Armenian President Serzh Sarkisian (left) talks with his Russian counterpart Vladimir Putin near Moscow.

Armenian President Serzh Sarkisian (left) talks with his Russian counterpart Vladimir Putin near Moscow.

 

EU officials have warned Armenia that its decision to join a Russia-led trade union may thwart its chances to sign a key political and economic agreement with the bloc.

Foreign Minister Linas Linkevicius of Lithuania, the current EU president, said the EU respects Yerevan’s decision to join the Customs Union of Russia, Belarus, and Kazakhstan, but said Armenia “cannot enter both organizations at the same time.”

Swedish Foreign Minister Carl Bildt, on his Twitter account, spoke of a “U-turn” and also said, “Now President [Serzh Sarkisian] prefers Kremlin to Brussels.”

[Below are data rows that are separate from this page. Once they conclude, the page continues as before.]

Relaxed structures from a DFT study of interstitial H near the interface of amorphous Hf0.5Zr0.5O2 on amorphous SiO2

They can include metastable forms and reference structures, such as a clean host or a free molecule. Learned potentials proposed many of the starting structures, and made any amorphous part.

A periodic cell (HHf40O300Si70Zr40, charge -1), relaxed in HSE06:
451
Lattice="11 11 0 -11 11 0 0 0 24.4819" pbc="T T T"
Hf -2.978 7.365 0.097
O -3.923 14.695 0.11
O 7.016 14.684 0.083
Zr -7.637 10.791 0.228
Si -2.937 13.401 0.221
Si 7.965 13.355 0.192
Hf -2.962 18.356 0.216
Zr 3.257 10.749 0.273
O 0.781 8.641 0.464
O 0.746 19.828 0.546
O 1.217 3.295 0.556
O 1.207 14.284 0.585
Hf -6.676 7.599 0.927
Hf 4.333 7.627 0.92
O 6.997 12.234 0.92
O -3.898 12.274 0.936
O -1.716 2.793 1.066
Zr -0.402 4.639 1.123
O -1.639 13.82 1.125
O -4.75 8.021 1.193
Hf -0.214 10.235 1.25
Zr -0.37 15.678 1.205
O 6.244 8.005 1.297
O -9.286 11.282 1.31
O 1.542 11.252 1.326
O -2.303 5.818 1.393
O -1.949 8.722 1.368
Hf -0.136 21.483 1.437
Zr -3.678 10.119 1.477
Zr 7.279 10.084 1.545
O -2.27 16.804 1.493
O -2.004 19.708 1.492
O -7.455 9.318 1.889
O 3.387 9.264 1.913
O -6.945 11.924 1.871
O 3.945 11.86 1.905
O -1.865 11.167 2.013
O 9.015 11.162 2.028
Zr -8.715 13.138 2.07
Zr 2.232 13.142 2.118
O 0.597 5.894 2.304
O 0.64 16.949 2.357
O 3.427 6.723 2.479
O 4.195 14.322 2.496
O -6.795 14.405 2.506
O 3.419 17.712 2.492
Hf 5.652 12.916 2.731
Hf -5.284 12.988 2.673
O 0.166 1.377 2.889
O -5.051 10.862 2.919
O 7.366 13.961 2.941
O 0.217 9.059 2.954
O 5.826 10.801 2.957
O -3.546 14.008 3.013
O 0.248 20.155 3.017
Hf -1.736 1.911 3.133
Hf -3.174 4.935 3.053
O 0.291 12.707 3.063
O -1.228 4.132 3.187
Hf -1.675 12.918 3.16
Hf -3.063 15.991 3.241
Hf 1.657 7.607 3.288
O -3.4 9.158 3.286
O -1.132 15.165 3.28
Hf 1.688 18.671 3.314
O 1.507 3.466 3.407
Zr -1.638 8.236 3.436
O 7.589 9.233 3.43
O 1.788 14.67 3.446
O -5.096 5.453 3.529
Zr -7.201 10.499 3.521
Zr 3.681 10.464 3.546
Zr -1.622 19.351 3.516
O -4.991 16.527 3.602
Zr 4.045 5.108 3.664
Zr 3.881 15.986 3.673
O -8.408 12.057 3.921
O 2.583 12.065 3.993
O -2.712 6.596 4.166
Zr 0.336 4.982 4.349
O -2.62 17.703 4.294
O -2.674 11.597 4.432
O 8.23 11.651 4.445
Zr 0.406 16.072 4.403
O -0.076 7.097 4.499
O -8.164 8.8 4.478
O 2.703 8.786 4.548
O -0.004 18.18 4.534
O 2.187 5.975 4.589
O -5.607 12.732 4.596
O 5.388 12.69 4.692
O 2.235 17.055 4.685
Zr -4.206 10.136 4.869
Zr 6.675 10.209 4.935
Hf 1.179 2.023 5.014
Hf 1.156 13.069 5.054
O -0.966 2.4 5.191
O -6.189 10.164 5.178
O 4.668 10.2 5.242
O 3.888 3.928 5.306
O -3.428 4.382 5.325
O -0.987 13.386 5.268
O -1.756 8.952 5.356
O 3.901 14.915 5.393
O -3.353 15.48 5.428
O -1.58 20.129 5.45
Zr -4.415 6.25 5.512
O 4.503 6.34 5.543
O -4.741 8.204 5.479
O 6.169 8.243 5.479
O 0.309 11.23 5.614
O -10.643 11.22 5.657
Zr -4.43 17.299 5.699
O 4.57 17.296 5.681
O 1.269 3.915 5.836
O 1.291 14.954 5.873
O -0.868 5.288 6.035
Zr 9.295 11.396 6.147
O -0.825 16.345 6.074
Hf -6.762 8.375 6.189
Hf 4.162 8.394 6.183
Zr -1.752 11.436 6.231
Hf -6.469 13.261 6.312
Zr -1.137 7.293 6.369
Hf 4.459 13.222 6.405
Zr -1.048 18.351 6.375
Zr -2.06 3.68 6.543
Hf 2.764 5.189 6.574
O -8.489 12.719 6.601
Zr -1.961 14.67 6.621
O -3.628 10.726 6.724
O 2.443 12.688 6.687
Hf 2.786 16.202 6.709
O 7.417 10.648 6.783
O -8.036 9.773 7.049
O -2.923 17.929 7.04
O -3.001 6.614 7.086
Zr -9.963 10.087 7.13
Zr 0.986 10.089 7.058
O 0.564 8.036 7.164
O 8.441 12.857 7.232
O 2.907 9.744 7.329
O 0.575 19.102 7.306
O -2.488 12.859 7.434
O 3.177 7.031 7.454
O -6.046 11.626 7.462
O 4.961 11.593 7.58
O 5.981 13.912 7.619
O -5.027 13.963 7.556
O 3.177 18.064 7.555
O -0.991 10.198 7.702
O 3.48 3.751 7.935
O 5.132 8.767 7.932
O 10.114 10.554 7.882
O 1.261 5.495 8.007
O 5.86 5.86 8.015
O -5.883 8.81 7.973
O 3.466 14.726 8.023
O 0.009 14.06 8.073
O 1.25 16.527 8.126
O 0.174 2.908 8.192
Zr 6.842 11.987 8.322
Zr -4.234 11.998 8.364
O -2.198 15.448 8.41
O -2.112 4.266 8.479
O -5.298 5.787 8.514
Zr 1.995 2.248 8.571
O 1.062 11.337 8.632
O -9.369 11.217 8.698
Zr 1.764 13.229 8.654
Hf 1.724 7.374 8.847
Hf -7.143 10.493 8.82
Hf -3.193 17.174 8.914
Hf 4.046 10.394 8.989
Hf -3.21 6.04 9.08
Hf 1.742 18.341 9.062
O -1.171 6.493 9.248
Hf -5.791 15.075 9.166
Zr -0.112 4.585 9.261
Hf 5.212 14.924 9.278
Zr -0.26 15.655 9.305
O -1.24 17.621 9.28
Hf 4.958 7.438 9.392
Hf -6.151 7.505 9.467
O -2.779 10.995 9.542
O -7.868 8.748 9.61
O 3.396 12.331 9.57
O -7.361 12.499 9.602
O 3.232 8.533 9.674
O 0.503 8.802 9.721
Zr -0.757 10.538 9.729
O 6.078 10.468 9.655
O -5.249 10.726 9.745
O -4.015 7.723 9.791
O 6.97 7.732 9.83
O 8.491 12.051 9.766
O 0.424 19.879 9.833
O 3.818 5.839 9.907
Zr 10.254 10.691 9.867
O -4.738 13.419 10.042
O 6.058 13.191 10.107
O 3.348 17.209 10.148
O -4.224 15.949 10.221
O -3.982 4.543 10.266
O 1.563 3.575 10.391
O 1.198 14.52 10.404
O 1.145 6.171 10.477
O 0.849 17.162 10.644
Zr -3.775 9.589 10.726
Hf 8.078 13.839 10.704
O 9.067 9.32 10.829
O -0.176 12.037 10.845
O 0.166 0.985 10.935
O -1.039 3.604 10.941
O -1.723 9.136 10.921
O 3.966 14.735 10.947
O -1.488 14.903 10.939
Zr -0.535 7.499 11.027
O -6.784 14.703 11.047
Zr 7.053 9.433 11.094
Zr -0.658 18.629 11.063
O -5.867 8.51 11.293
O 3.915 10.637 11.335
Hf 2.753 5.071 11.422
O 5.126 8.368 11.378
Hf -6.538 12.694 11.424
Hf -3.449 14.45 11.38
Hf 4.148 12.732 11.492
Hf 2.435 16.019 11.544
O -7.133 10.778 11.651
O -2.064 6.417 11.85
Hf 0.474 2.633 11.96
Hf -0.24 13.599 11.98
O -2.06 17.678 12.182
Si 4.167 9.347 12.272
Si -6.735 9.397 12.343
O -3.522 10.685 12.318
O 7.283 10.945 12.291
O 2.401 12.936 12.425
O -8.353 13.03 12.486
O -2.312 13.051 12.491
O -4.812 12.953 12.575
O 7.896 13.441 12.579
O 0.501 7.408 12.682
O 0.418 18.939 12.664
H -3.956 15.432 12.808
O -3.749 8.04 12.95
O 2.885 8.726 13.031
O 5.425 12.67 12.987
O 0.814 15.298 13.002
O 3.49 5.902 13.067
Si -3.507 12.082 13.061
O 3.353 16.789 13.146
O 0.881 4.272 13.217
O 7.246 8.306 13.159
O -7.938 8.647 13.154
Si 6.97 12.248 13.181
Si -2.651 6.882 13.264
O 5.152 9.785 13.518
O -5.696 9.731 13.57
Si -2.594 18.217 13.581
O 0.478 1.687 13.726
Si 1.749 12.437 13.835
O 0.201 12.826 13.769
Si -8.957 12.408 13.898
O 1.857 10.853 13.971
O -3.333 5.7 14.131
Si -4.755 8.555 14.135
O -8.692 10.863 14.126
Si 0.058 7.41 14.218
O -1.547 7.616 14.211
Si 0.114 18.707 14.215
Si 6.1 8.73 14.279
O -1.471 15.264 14.343
O -5.649 7.238 14.412
Si 2.203 9.361 14.376
Si 4.271 17.009 14.45
O -1.467 19.021 14.433
Si 4.286 6.074 14.451
O 5.288 7.367 14.514
Si -8.53 9.329 14.508
Si 0.139 15.628 14.465
O -1.416 4.068 14.643
O -3.451 11.846 14.647
O -3.259 17.145 14.58
Si 0.177 4.483 14.683
O 7.386 11.944 14.718
O 4.982 15.57 14.727
O -5.955 15.661 14.713
O 0.378 17.201 14.708
O 0.877 8.618 14.9
O 0.372 6.053 15.012
O 2.63 13.124 14.988
O 1.077 19.705 15.025
O -8.176 13.186 15.064
Si -2.727 4.76 15.304
O -3.821 9.231 15.288
Si -2.619 15.865 15.332
O 6.961 9.441 15.456
O 3.253 9.348 15.602
O 3.401 6.305 15.812
O -7.533 9.231 15.782
Si -3.368 10.719 15.791
O 0.61 14.909 15.832
Si 7.649 10.884 15.886
O 7.11 14.784 15.905
O -3.806 14.907 15.892
O 3.502 17.337 15.863
O 0.697 3.741 16.02
Si 5.491 14.866 16.094
Si -5.42 14.974 16.079
O 9.215 10.896 16.35
O 4.797 13.42 16.376
O -6.011 13.499 16.388
O -2.215 5.686 16.532
O -1.895 10.831 16.464
Si -7.538 12.992 16.526
Si 3.236 12.993 16.47
O -1.781 16.35 16.623
O 0.145 12.498 16.893
O -4.409 11.112 16.953
O -7.712 11.489 17.042
O 2.922 11.521 17.036
O 0.37 1.309 17.055
Si 3.298 9.968 17.087
Si 0.755 14 17.149
Si -7.618 9.91 17.239
Si 0.942 2.828 17.314
Si 4.088 6.212 17.279
O 6.912 11.322 17.251
O -6.006 15.864 17.317
Si 4.271 17.242 17.291
O 2.349 13.947 17.438
O 4.97 15.772 17.352
O -5.458 7.236 17.475
O 2.545 2.843 17.557
O 5.137 7.405 17.592
O 4.777 9.947 17.634
Si 10.014 11.588 17.592
Si -1.077 11.678 17.573
Si -2.096 5.755 18.127
O 2.399 9.07 18.076
O -6.296 9.673 18.098
Si -2.183 16.703 18.135
O -3.554 17.493 18.113
O -8.728 9.169 18.155
Si -4.855 10.323 18.268
Si 6.14 10.377 18.284
O 2.97 6.44 18.425
O -1.958 12.81 18.368
O 9.178 12.76 18.361
O 0.012 14.532 18.499
O 3.226 17.651 18.454
O -0.751 6.53 18.567
Si 6.353 7.502 18.649
O -3.924 9.047 18.624
O 6.94 9.007 18.621
O 0.232 3.347 18.68
O -0.595 10.643 18.72
O -2.204 4.286 18.76
O -3.297 6.545 18.794
Si -4.521 7.54 18.758
O 10.316 10.503 18.762
O -1.038 17.619 18.756
O -2.426 15.347 18.972
Si 2.587 7.862 19.138
Si -1.285 3.054 19.179
Si -1.412 14.117 19.172
Si 2.545 18.937 19.187
O -4.891 11.361 19.478
O 5.898 11.178 19.649
O 1.153 18.467 19.767
O 1.205 7.649 19.874
Si -0.329 7.232 19.956
Si -0.383 18.224 20.079
O 5.928 7.079 20.158
O -5.263 7.281 20.164
Si -1.077 10.209 20.203
O 3.673 8.32 20.267
O -1.138 8.602 20.282
Si 9.858 10.209 20.29
O -7.554 8.428 20.458
O -1.082 19.618 20.509
O 8.354 10.716 20.568
O -2.532 10.789 20.57
O -1.391 2.857 20.793
Si -3.953 11.509 20.762
Si 6.951 11.464 20.822
O -1.347 13.864 20.784
O 7.147 13.051 20.907
O -3.806 13.084 21.009
O -0.545 6.171 21.169
Si 4.752 7.524 21.181
Si -6.405 7.598 21.247
O -0.035 10.87 21.253
O 10.833 10.976 21.337
O -0.532 17.163 21.295
Si -2.707 2.824 21.738
O 3.976 6.257 21.813
Si -2.63 13.862 21.783
O 3.89 17.257 21.812
O -4.718 10.861 22.013
O -3.254 4.293 22.103
O 6.291 10.954 22.193
O -3.177 15.331 22.154
O 5.422 8.472 22.331
O -5.678 8.46 22.436
O 1.028 1.915 22.693
Si -0.336 6.577 22.726
O 1.042 7.492 22.653
Si 0.44 11.31 22.719
O 0.988 12.851 22.732
Si -10.572 11.394 22.773
O -5.773 15.22 22.832
O 5.165 15.217 22.804
Si -0.326 17.622 22.835
O 1.02 18.573 22.751
O 2.622 4.14 22.899
O 2.577 15.093 22.907
Si 3.911 5.152 23.007
Si 3.844 16.14 22.996
Si -4.878 9.709 23.098
O -9.278 10.33 23.05
O 1.734 10.264 23.055
O -1.573 7.443 23.229
Si 6.107 9.695 23.154
O 8.485 13.034 23.155
O -2.386 13.085 23.198
Si -4.343 4.613 23.266
Si -4.287 15.635 23.304
O -1.579 18.46 23.337
Si 1.991 2.837 23.629
Si 1.609 8.643 23.592
O -4.234 6.146 23.659
Si 1.953 13.795 23.655
O -4.215 17.164 23.718
Si 1.567 19.752 23.676
O -0.205 5.344 23.777
O -3.495 9.332 23.85
O 7.472 9.319 23.941
O -0.579 10.972 23.892
O -0.162 16.39 23.875
O 3.18 8.589 23.96
O -7.846 8.653 24.018
O 10.491 11.152 24.035
O -7.884 12.84 24.238
O 3.067 12.782 24.261
O 3.953 5.943 24.406
O 5.197 10.181 24.42
O -5.692 10.327 24.369
O 3.901 16.934 24.392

Sarkisian announced his intention to join the Customs Union after talks with Russian President Vladimir Putin in Moscow on September 3. He said Armenia is also ready to take part in the establishment of the Eurasian economic union but said the moves do not constitute a “refusal to continue our dialogue with European structures.”

Sarkisian made no mention of the planned Association Agreement with the EU.

‘Not Compatible’

EU officials have repeatedly made clear that the Association Agreement, which includes a free-trade agreement with the EU, is “not compatible” with possible Armenian membership in the Customs Union.

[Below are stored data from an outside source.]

Se 0.667 4.856 31.947
Se -6.662 4.953 32.039
Ag 3.091 4.44 32.864
Ag -4.323 4.46 32.975
Se -0.364 0.904 33.437
Se -2.828 6.555 33.437
In -7.757 6.01 34.115
In -0.366 6.01 34.115
Se -4.042 2.565 34.759
Se -6.505 8.216 34.759
In -1.565 2.085 35.422
In -4.029 7.735 35.422
Se -0.342 4.303 36.083
Se -2.805 9.954 36.083
Ag -5.219 3.833 36.774
Ag 2.172 3.833 36.774
Se -3.98 6.074 37.432
Se 3.411 6.074 37.432
Ag -8.88 5.539 38.136
Ag -1.489 5.539 38.136
Se -7.595 7.759 38.791
Se -0.204 7.759 38.791
In -2.669 1.563 39.468
In -5.133 7.214 39.468
Se -1.418 3.769 40.113
Se -3.881 9.419 40.113
In 1.059 3.288 40.775
In -1.405 8.939 40.775
Se -5.109 5.507 41.436
Se 2.282 5.507 41.436
Ag -2.595 5.037 42.128
Ag -5.059 10.688 42.128
Se 1.107 1.627 42.785
Se -1.356 7.278 42.785
Ag -6.256 6.743 43.49
Ag 1.135 6.743 43.49
Se -2.507 3.312 44.145
Se -4.971 8.963 44.145
In -0.045 2.767 44.822
In -2.509 8.418 44.822
Se -6.185 4.973 45.467
Se 1.207 4.973 45.467
In -3.708 4.492 46.129
In 3.683 4.492 46.129
Se -0.021 1.06 46.79
Se -2.485 6.711 46.79
Ag -7.362 6.241 47.482
Ag 0.029 6.241 47.482
Se -3.66 2.831 48.139
Se -6.123 8.482 48.139
Ag -1.168 2.296 48.844
Ag -3.632 7.946 48.844
Se -7.318 4.513 49.486
Se 0.073 4.513 49.486
In -4.884 3.908 50.163
In 2.507 3.909 50.163
Se -3.576 6.105 50.759
Se 3.815 6.105 50.759
In -8.514 5.577 51.566
In -1.122 5.577 51.566
Se -7.109 7.786 52.079
Se 0.282 7.786 52.079
Ag -1.894 2.289 52.372
Ag -4.357 7.94 52.372
Ag 0.769 3.244 53.092
Ag -1.694 8.895 53.092
Se -1.335 4.338 53.797
Se -3.799 9.989 53.797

Armenia had been poised to initiate an Association Agreement with the EU at a November summit in Vilnius.

Russia, Belarus, and Kazakhstan founded the Customs Union in 2010 as a counterweight to the EU’s economic sphere.

They launched the so-called Common Economic Space last year and said the goal was to set up by 2015 a Eurasian economic union modeled after the EU. Moscow has been pushing several former Soviet republics to join the process.

In a statement on September 3, Linkevicius and seven other ministers from Nordic and Baltic countries warned against Russian pressure on post-Soviet states.

They said that “any economic threat or political pressure directed against [the European Union’s] Eastern partners because of their European aspirations and engagement with the EU is unacceptable.”